13. In the present case, apart from the fact that the Industrial Court had no jurisdiction to entertain the complaint with reference to the provisions of Item 1 of Schedule IV, evidence was duly adduced on behalf of the employer and upon a consideration of evidence the Court came to the conclusion that a number of warnings and Memos were issued to the workman and that from the evidence of the company "it is established that the complainant's driving was not satisfactory". Even though no enquiry was held, the employer had thus on the basis of the evidence produced before the Industrial Court justified the termination of service. There is no allegation of mala fides or of victimisation. In the circumstances, I am of the view that the Industrial Court was not justified in directing that the workman be reinstated in the service of the employer. Given the nature of the evidence against the workman in the present case, it would be impossible to compel or direct the employer to take the workman in the service of the employer. In the circumstances, the order of the Industrial Court is not sustainable and is liable to be quashed and set aside. Even within the restrictive para meters of and the wise limitations placed on the exercise of the jurisdiction under Article 226, I am of the view that interference by the Court is necessary.
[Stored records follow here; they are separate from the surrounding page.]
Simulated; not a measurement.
{"formula": "Sr7Bi3O2", "space_group": "I4/mmm", "property": "surface energy and work function", "of": {"face": "(1 0 3)", "terminations": ["Bi, with Sr at 0.45 Å beneath it as cut", "Sr, with SrO at 0.54 Å beneath it as cut"]}, "method": {"name": "r²SCAN+rVV10 on a slab", "program": "dft", "known_error": "In our r²SCAN tests, work functions were 0.2 eV too low on average and up to 0.7 (37 faces of 16 crystals), and five elements' mean surface energies within 21% of measurement; compounds' are untested."}, "notes": ["The surface stress is rough: in our test on one face of a metal, it went from 0.8 to 1.9 N/m with the mesh and the thickness.", "The cut breaks 15.0 Sr–Bi (3.47 to 3.65 Å) and 5.0 Sr–O (2.52 to 3.09 Å) bonds per nm², for the two new faces together.", "The slab's two sides differ, so its energy and stress are their means, and any pair of numbers is in the order of the terminations.", "The slab is bare and stoichiometric. A learned potential (PET-OMat) chose its cut and starting positions, from which r²SCAN+rVV10 relaxed it, with its middle held. A reconstruction may have been missed, and no other thickness was tried.", "The values leave out spin–orbit coupling."], "values": {"mean_surface_energy_J_per_m2": 0.62, "work_function_eV": [2.6, 2.46], "mean_tensile_surface_stress_averaged_over_directions_N_per_m": 0.6, "outer_atoms_move_out_from_slab_middle_A": [{"Bi": -0.28}, {"Sr": -0.34}]}, "structure": {"cell": {"a": 5.038, "c": 28.02}, "sites": [["Sr", "2a", 0, 0, 0], ["Sr", "4e", 0, 0, 0.2003], ["Sr", "8g", 0, 0.5, 0.0941], ["Bi", "2b", 0, 0, 0.5], ["Bi", "4e", 0, 0, 0.3207], ["O", "4e", 0, 0, 0.09]], "relaxed_in": "r²SCAN+rVV10", "starting_structure": "a calculated one from the Alexandria database", "slab": {"atoms": 36, "thickness_A": 13.3, "surface_cell": {"a": 5.04, "b": 16.12, "gamma": 99.0}}}, "ground_state": {"method": "r²SCAN+rVV10", "program": "dft", "energy_above_hull_meV_per_atom": 54, "magnetic_order": "none"}, "notes_on_the_results": {"notes": ["Another cut of this face gives 0.59 J/m²."]}, "run_times": {"this_property": ["The learned potential PET-OMat, first guess at the structure, which DFT may not use (12 atoms): 15 s on 4 vCPUs (AMD EPYC).", "The learned potential PET-OMat, screening and relaxations of candidate slabs, 4 runs: from 79 s (at most 112 atoms, 1 face) to 5.5 min (at most 112 atoms, 12 faces) on 16 vCPUs, summing to 10 min.", "r²SCAN+rVV10 relaxation in a fixed cell (12 atoms, 64 k-points, cell with vacuum, 5 steps): 45 s on 4 vCPUs (Intel Xeon 6975P-C).", "r²SCAN+rVV10 relaxation in a fixed cell, 4 runs (cell with vacuum): from 2.8 min (36 atoms, 24 k-points, 6 steps) to 13 min (72 atoms, 12 k-points, 7 steps) on 16 vCPUs (AMD EPYC), summing to 25 min.", "r²SCAN+rVV10 single point, 2 runs (12 atoms): 28 s (121 k-points, cell with vacuum) and 64 s (605 k-points) on 4 vCPUs (Intel Xeon 6975P-C).", "r²SCAN+rVV10 single point, 7 runs: from 40 s (12 atoms, 616 k-points) to 11 min (72 atoms, 24 k-points, cell with vacuum) on 16 vCPUs (AMD EPYC), summing to 21 min.", "r²SCAN+rVV10 single point (24 atoms, 308 k-points): 4 s on one H100 GPU.", "Together these used 15 vCPU-hours and 4 s of an H100.", "These runs were for 5 cuts of its faces together."]}}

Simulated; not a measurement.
{"formula": "VGe2", "space_group": "Fddd", "property": "magnetic ground state among collinear orders", "method": {"name": "r²SCAN", "program": "dft", "known_error": "On metals of V to Ni other than oxides and halides in our tests, it told rightly whether a magnet has a net moment or is an antiferromagnet in 82 of 96, made strong magnets' net moments 14% too large on average, and gave moments to 13 of 22 that have no magnetic order. Its competing phases and elements may have used any of our builds. Put on one zero, their energies agreed within 0.13 meV per atom in nine of ten, but about one magnetic run in fifty ended in another state."}, "notes": ["The moments are spins alone, and a site's is that within a sphere whose radius is about 0.4 of its atom's shortest bond.", "The polarisation is averaged over about 0.1 eV.", "Moments that are too large can reverse the polarisation's sign, as they do in iron.", "In our tests r²SCAN made most magnetic metals' net moments too large, a few by over half. A weak moment can be several times too large, and even a large one may not be real."], "caution": "Some of these results are doubtful; see the notes after them.", "structure": {"origin_choice": 2, "cell": {"a": 4.842, "b": 8.47, "c": 8.573}, "sites": [["V", "8a", 0.125, 0.125, 0.125], ["Ge", "16f", 0.125, 0.4569, 0.125]], "relaxed_in": "r²SCAN", "starting_structure": "a calculated one from the Alexandria database"}, "values": {"magnetic_order": "ferromagnetic", "kind_of_order_is_decided_in_this_method": true, "net_moment_μB_per_formula_unit": 0.77, "magnetisation_T": 0.2, "site_moments_μB": {"V": 0.8, "Ge": -0.04}, "spin_polarisation_at_fermi_level_percent": 43, "list_of_orders": [{"order": "parallel spins", "energy_meV_per_magnetic_atom": 0}, {"order": "spins opposed in 1/4 of the V–V pairs at 3.25 Å, 1/4 at 4.72 Å and half at 6.03 Å", "energy_meV_per_magnetic_atom": 21}, {"order": "spins opposed in 1/4 of the V–V pairs at 3.25 Å, 3/4 at 4.72 Å and half at 6.03 Å", "energy_meV_per_magnetic_atom": 21}, {"order": "spins opposed in half of the V–V pairs at 3.25 Å, half at 4.72 Å and all at 6.03 Å (0.6 μB on V)", "energy_meV_per_magnetic_atom": 25}, {"order": "spins opposed in all of the V–V pairs at 3.25 Å, all at 4.72 Å and none at 6.03 Å", "energy_meV_per_magnetic_atom": 27}]}, "ground_state": {"method": "r²SCAN", "program": "dft", "energy_above_hull_meV_per_atom": 129}, "notes_on_the_results": {"notes": ["By their coarse meshes of k-points, the list's energies can be several meV off.", "Another structure of this formula, one from the Materials Project in space group P6_222, lies 34 meV per atom below the crystal.", "This is the lowest state found from ten collinear starts. The list's distances and energies, per V, are from rougher runs with fewer k-points, on the structure relaxed from parallel spins. With the two compared states relaxed and with the full k-points, the best other state (spins opposed in 1/4 of the pairs at 3.25 Å, 3/4 at 4.72 Å and half at 6.03 Å) lies 15.7 meV per V higher. The list leaves out further states, from +25 up.", "It isn't a half-metal: the majority spin has a gap of 0.13 eV, but the Fermi level lies 0.23 eV below it."]}}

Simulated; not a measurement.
{"series": "Adsorption of tBuCOOH on bare oxides", "what_changes": "the oxide", "about": "These values are gathered from the members' own records, and the series may have further members that aren't given here. A pair of members is compared in the methods that have both. The methods disagree on it if two put it in opposite orders, each by more than any stated margin, and it's otherwise too close to tell if one is within that margin. Signs are counted likewise. A percentage is null where the mean size is within the margin. Agreement between methods doesn't show that they're right.", "quantities": [{"quantity": "adsorption energy, in eV", "methods_and_checks": ["Plane-wave PAW DFT, with one adsorbate in a periodic slab's cell. A learned potential proposed the poses, r²SCAN+rVV10 relaxed the best, and the other functionals took its lowest structure, which they relaxed again on metals and left as it was elsewhere, so another form may be lower in them. Each value is for the lowest structure found in which the adsorbate stays whole, counted from the clean slab and the free adsorbate, and is negative for binding. A member that reacted in every start has no such value, and is missing. Reactions weren't searched for and no barrier was calculated, so a member with no remark on a lower product may be only metastable too. Members can also differ in their cell, as each one's coverage shows, and unlike surfaces in their slab's thickness and in how fully they're ended."], "members": [{"member": "bare Cu₂O(111)", "note": "0.8 per nm²; O bonded to the surface's Cu at 1.84 Å, hydrogen-bonded; counted from another form of the clean slab, 0.11 eV below its first in r²SCAN+rVV10", "r²SCAN+rVV10": -1.76, "rev-vdW-DF2": -1.55, "RPBE-D3": -1.52, "HSE06-D3": -1.88, "ωB97M-V": -1.88}, {"member": "bare α-MoO₃(010)", "note": "0.8 per nm²; hydrogen-bonded", "r²SCAN+rVV10": -0.57, "rev-vdW-DF2": -0.44, "RPBE-D3": -0.41, "HSE06-D3": -0.51, "ωB97M-V": -0.55}, {"member": "bare monoclinic WO₃(001)", "note": "0.9 per nm²; O bonded to the surface's W at 2.20 Å, hydrogen-bonded", "r²SCAN+rVV10": -1.57, "rev-vdW-DF2": -1.29, "RPBE-D3": -0.96, "HSE06-D3": -1.34, "ωB97M-V": -1.53}], "agreement": {"margin": 0.05, "all methods": {"on_each_member's_sign": {"agree": 3, "disagree": 0}, "on_each_pair's_order": {"agree": 3, "disagree": 0}}, "rev-vdW-DF2 against r²SCAN+rVV10": {"on_each_member's_sign": {"agree": 3, "disagree": 0}, "on_each_pair's_order": {"agree": 3, "disagree": 0}, "mean_difference": 0.207, "mean_absolute_difference_as_percent_of_the_mean_size": 15.9, "mean_absolute_difference_in_changes_between_members_as_percent_of_their_mean_size": 12.6}, "RPBE-D3 against r²SCAN+rVV10": {"on_each_member's_sign": {"agree": 3, "disagree": 0}, "on_each_pair's_order": {"agree": 3, "disagree": 0}, "mean_difference": 0.337, "mean_absolute_difference_as_percent_of_the_mean_size": 25.9, "mean_absolute_difference_in_changes_between_members_as_percent_of_their_mean_size": 37.8}, "HSE06-D3 against r²SCAN+rVV10": {"on_each_member's_sign": {"agree": 3, "disagree": 0}, "on_each_pair's_order": {"agree": 3, "disagree": 0}, "mean_difference": 0.0567, "mean_absolute_difference_as_percent_of_the_mean_size": 10.5, "mean_absolute_difference_in_changes_between_members_as_percent_of_their_mean_size": 29.4}, "ωB97M-V against r²SCAN+rVV10": {"on_each_member's_sign": {"agree": 3, "disagree": 0}, "on_each_pair's_order": {"agree": 3, "disagree": 0}, "mean_difference": -0.02, "mean_absolute_difference_as_percent_of_the_mean_size": 4.6, "mean_absolute_difference_in_changes_between_members_as_percent_of_their_mean_size": 13.4}}}]}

The order of the Tribunal is legally perverse and suffers from a clear error apparent on the fact of the record.

14. Before concluding, it would be necessary to record that during the course of the hearing an attempt was made to resolve the dispute between the parties on the suggestion of the Court. The last drawn salary of the workman was Rs. 3,000/- per month and it is stated that the workman had worked with the employer for about six years. The learned Counsel appearing on behalf of the employer has informed the Court on instructions that in deference to the suggestion, the employer was willing to pay an amount of Rs. 70,000/- to the workman to put an end to the dispute, though the employer is willing to establish in the course of submissions that the action is justified and sustainable. Mr. N.M. Ganguli appearing on behalf of the workman had sought an adjournment which was granted since the learned Counsel desired some time to explain the position to the workman. Mr. Ganguli has thereafter, however, informed the Court that the workman is not willing to accept the aforesaid amount and that he would be willing to settle the dispute only if an amount of between Rs. 5 to 6 lakhs is paid to him as compensation. The learned Counsel for the employer has stated that it is not possible to pay the aforesaid amount to the workman, having regard to all the facts and circumstances. The matter has in view thereof been heard on merits, and is being disposed of by the present order.

15. In the circumstances, Writ Petition 1589 of 1977 is allowed and is made absolute in terms of prayer Clause (a). Writ Petition No. 2395 of 1998 is dismissed. In the circumstances of the case, there shall, be no Order as to costs.